**Task to carry out**:
Check each statement against the email header below and answer yes if it agrees or no if it does not, quoting the deciding words exactly: (a) The message is from Andrew Morton. (b) The subject line says the patch was added to the mm-stable branch. (c) The message is dated a Friday in June 2022.

**Passage for review**:
----

All of lore.kernel.org
 help / color / mirror / Atom feed
From: Andrew Morton <akpm@linux-foundation.org>
To: mm-commits@vger.kernel.org, yuzhao@google.com, vbabka@suse.cz,
	nsaenzju@redhat.com, mtosatti@redhat.com,
	m.szyprowski@samsung.com, minchan@kernel.org, mhocko@kernel.org,
	hughd@google.com, mgorman@techsingularity.net,
	akpm@linux-foundation.org
Subject: + mm-page_alloc-replace-local_lock-with-normal-spinlock.patch added to mm-unstable branch
Date: Fri, 24 Jun 2022 12:08:20 -0700	[thread overview]
Message-ID: <20220624190821.94F9FC34114@smtp.kernel.org> (raw)

----

**Provided material**:
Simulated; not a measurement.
{"formula": "TaTeO5", "space_group": "P1", "property": "Raman spectrum", "method": {"name": "harmonic modes at Γ, from force constants, Born charges and Raman tensors by perturbation theory in r²SCAN, with Placzek's formula for a powder's areas at 532 nm and 300 K, off resonance", "program": "The DFT code, with our own scripts for the modes, their symmetries and their areas", "known_error": "In our tests on 40 insulators, half of 110 measured Raman lines were met within 1.4%, and nine in ten within 7%; the line of largest area was the one that is measured strongest in 8 of 10 crystals (whose spectra we took from memory), and no efficiency was set against a measured one."}, "notes": ["Strongest means of largest area. Widths aren't calculated, and a narrow line may stand taller.", "Only a few kinds of bond are examined in naming a mode's motion, so it may also stretch others.", "Stability away from Γ wasn't calculated.", "The values leave out spin–orbit coupling.", "The remaining notes are on the crystal's structure and ground state.", "The gap in r²SCAN is typically 20 to 30% too narrow, by our tests."], "caution": "Some of these results are doubtful; see the notes after them.", "structure": {"cell": {"a": 4.83, "b": 5.51, "c": 7.335, "alpha": 69.7, "beta": 73.77, "gamma": 76.38}, "sites": [["Ta", "1a", 0, 0, 0], ["Ta", "1a", 0.0314, 1.002, 0.5026], ["Te", "1a", 0.4866, 0.5218, 0.7205], ["Te", "1a", 0.5301, 0.506, 0.2197], ["O", "1a", 0.1669, 0.6626, 0.1496], ["O", "1a", 0.1944, 0.8272, 0.7694], ["O", "1a", 0.206, 0.2958, 0.8259], ["O", "1a", 0.3372, 0.2081, 0.3904], ["O", "1a", 0.3469, 0.6736, 0.4727], ["O", "1a", 0.6279, 0.3913, 0.9635], ["O", "1a", 0.6537, 0.8955, 0.0303], ["O", "1a", 0.7609, 0.7517, 0.6135], ["O", "1a", 0.7664, 0.2618, 0.6134], ["O", "1a", 0.9585, 0.0853, 0.2426]], "relaxed_in": "r²SCAN", "starting_structure": "a calculated one from the Alexandria database"}, "values": {"lines_allowed_by_symmetry": 39, "strongest_line_cm-1": 799, "strongest_line_percent_of_area": 16, "strongest_line_efficiency_1e-9_per_cm_per_sr": 450, "total_efficiency_1e-9_per_cm_per_sr": 2900, "lines": [{"frequency_cm-1": 103, "symmetry": "A", "area_percent_of_strongest": 45, "kinetic_energy_and_motion": "Ta 45%, Te 39%, O 16%"}, {"frequency_cm-1": 108, "symmetry": "A", "area_percent_of_strongest": 16, "kinetic_energy_and_motion": "Te 45%, Ta 42%"}, {"frequency_cm-1": 128, "symmetry": "A", "area_percent_of_strongest": 14, "kinetic_energy_and_motion": "O 61%, Te 19%, Ta 19%"}, {"frequency_cm-1": 136, "symmetry": "A", "area_percent_of_strongest": 28, "kinetic_energy_and_motion": "O 58%, Ta 34%"}, {"frequency_cm-1": 143, "symmetry": "A", "area_percent_of_strongest": 13, "kinetic_energy_and_motion": "Te 56%, O 36%"}, {"frequency_cm-1": 167, "symmetry": "A", "area_percent_of_strongest": 24, "kinetic_energy_and_motion": "O 52%, Ta 31%, Te 17%"}, {"frequency_cm-1": 180, "symmetry": "A", "area_percent_of_strongest": 10, "kinetic_energy_and_motion": "O 66%, Ta 25%"}, {"frequency_cm-1": 193, "symmetry": "A", "area_percent_of_strongest": 17, "kinetic_energy_and_motion": "O 44%, Ta 38%, Te 18%"}, {"frequency_cm-1": 201, "symmetry": "A", "area_percent_of_strongest": 6, "kinetic_energy_and_motion": "O 58%, Ta 21%, Te 21%"}, {"frequency_cm-1": 207, "symmetry": "A", "area_percent_of_strongest": 6, "kinetic_energy_and_motion": "O 68%, Ta 18%"}, {"frequency_cm-1": 222, "symmetry": "A", "area_percent_of_strongest": 10, "kinetic_energy_and_motion": "O 73%, Ta 18%"}, {"frequency_cm-1": 234, "symmetry": "A", "area_percent_of_strongest": 6, "kinetic_energy_and_motion": "O 80%, Ta 17%"}, {"frequency_cm-1": 247, "symmetry": "A", "area_percent_of_strongest": 17, "kinetic_energy_and_motion": "O 58%, Ta 31%"}, {"frequency_cm-1": 266, "symmetry": "A", "area_percent_of_strongest": 11, "kinetic_energy_and_motion": "O 97%"}, {"frequency_cm-1": 277, "symmetry": "A", "area_percent_of_strongest": 5, "kinetic_energy_and_motion": "O 58%, Te 37%"}, {"frequency_cm-1": 282, "symmetry": "A", "area_percent_of_strongest": 8, "kinetic_energy_and_motion": "O 52%, Te 32%, Ta 16%"}, {"frequency_cm-1": 295, "symmetry": "A", "area_percent_of_strongest": 9, "kinetic_energy_and_motion": "O 75%, Ta 23%"}, {"frequency_cm-1": 302, "symmetry": "A", "area_percent_of_strongest": 12, "kinetic_energy_and_motion": "Te 48%, O 35%, Ta 17%"}, {"frequency_cm-1": 324, "symmetry": "A", "area_percent_of_strongest": 10, "kinetic_energy_and_motion": "O 82%"}, {"frequency_cm-1": 340, "symmetry": "A", "area_percent_of_strongest": 5, "kinetic_energy_and_motion": "O 72%, Te 24%"}, {"frequency_cm-1": 360, "symmetry": "A", "area_percent_of_strongest": 5, "kinetic_energy_and_motion": "O 78%, Te 18%"}, {"frequency_cm-1": 375, "symmetry": "A", "area_percent_of_strongest": 15, "kinetic_energy_and_motion": "O 95%"}, {"frequency_cm-1": 379, "symmetry": "A", "area_percent_of_strongest": 14, "kinetic_energy_and_motion": "O 91%"}, {"frequency_cm-1": 400, "symmetry": "A", "area_percent_of_strongest": 26, "kinetic_energy_and_motion": "O 90%"}, {"frequency_cm-1": 430, "symmetry": "A", "area_percent_of_strongest": 11, "kinetic_energy_and_motion": "O 93%"}, {"frequency_cm-1": 435, "symmetry": "A", "area_percent_of_strongest": 10, "kinetic_energy_and_motion": "O 93%"}, {"frequency_cm-1": 446, "symmetry": "A", "area_percent_of_strongest": 27, "kinetic_energy_and_motion": "O 88%"}, {"frequency_cm-1": 458, "symmetry": "A", "area_percent_of_strongest": 14, "kinetic_energy_and_motion": "O 88%"}, {"frequency_cm-1": 513, "symmetry": "A", "area_percent_of_strongest": 18, "kinetic_energy_and_motion": "O 99%; stretches Ta–O"}, {"frequency_cm-1": 557, "symmetry": "A", "area_percent_of_strongest": 9, "kinetic_energy_and_motion": "O 96%; stretches Te–O"}, {"frequency_cm-1": 592, "symmetry": "A", "area_percent_of_strongest": 17, "kinetic_energy_and_motion": "O 97%; stretches Te–O"}, {"frequency_cm-1": 623, "symmetry": "A", "area_percent_of_strongest": 9, "kinetic_energy_and_motion": "O 98%; stretches Ta–O"}, {"frequency_cm-1": 629, "symmetry": "A", "area_percent_of_strongest": 10, "kinetic_energy_and_motion": "O 97%; stretches Ta–O and Te–O"}, {"frequency_cm-1": 659, "symmetry": "A", "area_percent_of_strongest": 21, "kinetic_energy_and_motion": "O 97%; stretches Ta–O"}, {"frequency_cm-1": 698, "symmetry": "A", "area_percent_of_strongest": 27, "kinetic_energy_and_motion": "O 96%; stretches Ta–O and Te–O"}, {"frequency_cm-1": 734, "symmetry": "A", "area_percent_of_strongest": 15, "kinetic_energy_and_motion": "O 96%; stretches Ta–O and Te–O"}, {"frequency_cm-1": 799, "symmetry": "A", "area_percent_of_strongest": 100, "kinetic_energy_and_motion": "O 97%; stretches Te–O and Ta–O"}, {"frequency_cm-1": 886, "symmetry": "A", "area_percent_of_strongest": 12, "kinetic_energy_and_motion": "O 99%; stretches Ta–O and Te–O"}, {"frequency_cm-1": 923, "symmetry": "A", "area_percent_of_strongest": 12, "kinetic_energy_and_motion": "O 98%; stretches Ta–O and Te–O"}], "optical_modes_by_where_symmetry_allows_them": {"Raman and infrared": "39A"}, "mean_electronic_permittivity": 5.14}, "ground_state": {"method": "r²SCAN", "program": "dft", "energy_above_hull_meV_per_atom": 64, "magnetic_order": "none"}, "notes_on_the_results": {"notes": ["In the vibration at 799 cm⁻¹, with the largest move of an atom taken as 0.1 Å, the first-order changes of length include −0.10 to +0.11 Å for Ta–O (1.83 to 2.14 Å long, and changing most at 1.97) and −0.10 to +0.10 Å for Te–O (1.87 to 2.23 Å long, and changing most at 1.88).", "For the three strongest lines, the sites with at least 15% of the kinetic energy are: O3 (19%), O4 (19%) and O1 (15%) in the A line at 799 cm⁻¹; Ta1 (31%), Te2 (24%) and Te1 (15%) in the A line at 103 cm⁻¹; Ta1 (24%) and O8 (17%) in the A line at 136 cm⁻¹. An element's sites are numbered in the structure's order.", "With a least direct gap of only 2.65 eV in r²SCAN, the Raman strengths are rough, and in our test a gap of 1.2 eV gave ZnO the wrong strongest line. They grow fast as a gap narrows, so any error in the gap shows in them, and a laser of 2.33 eV that is near the real gap, or above it, gives other strengths, by resonance.", "Polar modes are given at their transverse frequencies, with only the Raman area that is scattered within about 15 cm⁻¹ of those. Their longitudinal and oblique waves scatter at other frequencies, up to 948 cm⁻¹, and are left out of the lines, the total and the shares."]}, "run_times": {"this_property": ["r²SCAN DFPT Γ-point phonons, permittivity and Born charges with their ground state (14 atoms, 96 k-points, further k-points of its own for the field's response): 98 s on 16 vCPUs (Intel Xeon).", "r²SCAN DFPT Raman tensors and χ⁽²⁾ with their ground state (14 atoms, 60 k-points, 144-point k-mesh for the density and further k-points of its own for the field's response): 9.3 min on 16 vCPUs (Intel Xeon).", "Together these used 2.9 vCPU-hours."]}}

----

**Written response**:
(a) Yes: "From: Andrew Morton <akpm@linux-foundation.org>"
(b) No: "added to mm-unstable branch"
(c) Yes: "Fri, 24 Jun 2022"